To sum-up an idea should:

  • provide some business value to the company,
  • have some degree of incertitude,
  • be innovative

Who can propose ideas?

Anybody. This is very important. Great ideas can come from anybody. Not matter in which team you are, what is your hierarchical position,  for how long you have been here, if you have an idea, you can propose it to the Lab.

Who is receiving ideas?

Right now we are three people in charge of receiving ideas. Our goal is to ensure that people have all the information they need about the process, to detect if some people share a similar idea to connect them, to help them preparing the presentation of their project and to communicate about the Lab.

What is the selection process?

Once someone submit us an idea, it starts an incubation phase. During this phase, the goal of the person which submited the idea is to find other people motivated to work on the project and to preprare a presentation of the project.

At regular interval, there will be a selection and each team will be able to present its project.
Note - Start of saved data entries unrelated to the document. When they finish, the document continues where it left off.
At the ML-r2SCAN+rVV10 with HSE06 band edges level, LaZn5(10-10)/c-BN(100) (remark: this method failed a lab check) shows an electron barrier of 3.2 eV.
At the ML-r2SCAN+rVV10 with HSE06 band edges level, Im-3m Nb(111) on I41/a BaMoO4(001) (remark: this method failed a lab check) shows an electron barrier of 0.7 eV.
At the ML-r2SCAN+rVV10 with HSE06 band edges level, HoTl(110)/Pb2OClF(001), fit 4 (remark: this method failed a lab check; 4f levels left out) shows an electron barrier of 0.3 eV.
At the ML-r2SCAN+rVV10 with HSE06 band edges level, Au(110)/YTaO4(001) (remark: this method failed a lab check) shows an electron barrier of 1.6 eV.
According to ML-r2SCAN+rVV10 with HSE06 band edges, RhSi(100)/WO3(001) (remark: this method failed a lab check) has an electron barrier of -0.6 eV.
At the ML-r2SCAN+rVV10 with HSE06 band edges level, TmTl(110)/LaOS(110) (remark: this method failed a lab check; 4f levels left out) shows an electron barrier of 1.0 eV.
At the ML-r2SCAN+rVV10 with HSE06 band edges level, FePt(001)/hexagonal LuS(0001) (remark: this method failed a lab check) shows an electron barrier of 1.1 eV.
At the ML-r2SCAN+rVV10 with HSE06 band edges level, Ti5Al2C3(0001)/triclinic HfZrO4(101) [baddeleyite (-101)] (remark: this method failed a lab check) shows an electron barrier of 0.7 eV.
According to ML-r2SCAN+rVV10 with HSE06 band edges, FeNi(101)/SrTiO3(110), fit 2 (remark: this method failed a lab check) has an electron barrier of 0.1 eV.
According to ML-r2SCAN+rVV10 with HSE06 band edges, Fm-3m Ni(100) on Fm-3m Ba2MgWO6(110) (remark: this method failed a lab check) has an electron barrier of 0.6 eV.
According to ML-r2SCAN+rVV10 with HSE06 band edges, IrO2(100)/BaAgP(10-10) (remark: this method failed a lab check) has an electron barrier of 0.8 eV.
According to ML-r2SCAN+rVV10 with HSE06 band edges, Fm-3m Al(111) on Fm-3m MgS(100) (remark: this method failed a lab check) has an electron barrier of 1.4 eV.
At the ML-r2SCAN+rVV10 with HSE06 band edges level, AuZn(110)/LaAsTe(100) (remark: this method failed a lab check) shows an electron barrier of 0.3 eV.
According to ML-r2SCAN+rVV10 with HSE06 band edges, CuAl2(110)/CaGe2O5(010) (remark: this method failed a lab check) has an electron barrier of 0.4 eV.
According to ML-r2SCAN+rVV10 with HSE06 band edges, Ti5Si3(10-11)/CdAs2O6(10-12) (remark: this method failed a lab check) has an electron barrier of 0.0 eV.
According to ML-r2SCAN+rVV10 with HSE06 band edges, R-3m Bi(01-12) on Fm-3m BaO(100) (remark: this method failed a lab check) has an electron barrier of 1.4 eV.
According to ML-r2SCAN+rVV10 with HSE06 band edges, TaN(10-10) (P-62m)/CaO2(001) (remark: this method failed a lab check) has an electron barrier of 3.2 eV.
At the ML-r2SCAN+rVV10 with HSE06 band edges level, PtCoO2(01-12)/CuGaO2(11-20) (remark: this method failed a lab check) shows an electron barrier of 1.3 eV.
At the ML-r2SCAN+rVV10 with HSE06 band edges level, PaAs2(001)/ZnCr2O4(111), fit 3 (remark: this method failed a lab check) shows an electron barrier of 2.0 eV.
According to ML-r2SCAN+rVV10 with HSE06 band edges, Fm-3m Al(111) on Fm-3m Tl2PtCl6(111) (remark: this method failed a lab check) has an electron barrier of 0.4 eV.
At the ML-r2SCAN+rVV10 with HSE06 band edges level, Pd(110)/CuAlTe2(110) (remark: this method failed a lab check) shows an electron barrier of 1.4 eV.
At the ML-r2SCAN+rVV10 with HSE06 band edges level, Cu(100)/Nd2O3(0001) (remark: this method failed a lab check; 4f levels left out) shows an electron barrier of 2.0 eV.
At the ML-r2SCAN+rVV10 with HSE06 band edges level, HfN(100)/SrO(100) (remark: this method failed a lab check) shows an electron barrier of 0.2 eV.
At the ML-r2SCAN+rVV10 with HSE06 band edges level, Y2BiO2(001)/rhombohedral As2Te3(0001) (remark: this method failed a lab check) shows an electron barrier of -0.2 eV.
According to ML-r2SCAN+rVV10 with HSE06 band edges, C2/m Ni3Sn4(20-1) on P63/mmc BN(0001) (remark: this method failed a lab check) has an electron barrier of 2.8 eV.
At the ML-r2SCAN+rVV10 with HSE06 band edges level, P-6m2 WC(10-11) on Fm-3m BaF2(111) (remark: this method failed a lab check) shows an electron barrier of 2.2 eV.
At the ML-r2SCAN+rVV10 with HSE06 band edges level, P-62m TaN(10-10) on P63/mmc InSe(0001) (remark: this method failed a lab check) shows an electron barrier of 0.4 eV.
At the ML-r2SCAN+rVV10 with HSE06 band edges level, HoAs(100)/monoclinic HfO2(10-1), fit 2 (remark: this method failed a lab check; 4f levels left out) shows an electron barrier of 1.9 eV.
At the ML-r2SCAN+rVV10 with HSE06 band edges level, C2/m TaAs2(10-1) on P42/nmc ScO2(001) (remark: this method failed a lab check) shows an electron barrier of 2.0 eV.
According to ML-r2SCAN+rVV10 with HSE06 band edges, RuAl(100)/Mg2Sn(111) (remark: this method failed a lab check) has an electron barrier of 0.0 eV.
At the ML-r2SCAN+rVV10 with HSE06 band edges level, NbB(001)/SrCuAs(10-10) (remark: this method failed a lab check) shows an electron barrier of 0.5 eV.
According to ML-r2SCAN+rVV10 with HSE06 band edges, Au(100)/InGaO3(10-12) (remark: this method failed a lab check) has an electron barrier of 0.1 eV.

The manager will then select an idea, and this idea will start the realization phase. If a team does not feel ready, it can skip this selection and continue its incubation until it feels confident enough.

What will happen when an idea is selected?

A small team will be created to work on this idea for a designated time. We would like teams to be of 3 people and projects to last at least 3 months. But each idea is original so there is a lot of flexibility. It could be 2 people working 2 months, or 3 working 4 months. Each team member would work at least 80% of its time on the project, so it would be its main focus (once again, it can change on an individual basis).

What is the expected outcome of the project?

Several positive outcomes are expected:

  • learning new things,
  • improving collaboration between members of different teams,
  • providing a great deal of value to the company.

Because we are not sure if a project will succeed or not, the Lab will require only one deliverable: a post-mortem blog post.

About the Blog

The first goal of this blog is to share the results of the Lab. We will publish here what we learned with this experience and the post-mortem of the projects. We would love to use it as well to share more about our open-source work or to describe what it is to work at ABC Arbitrage.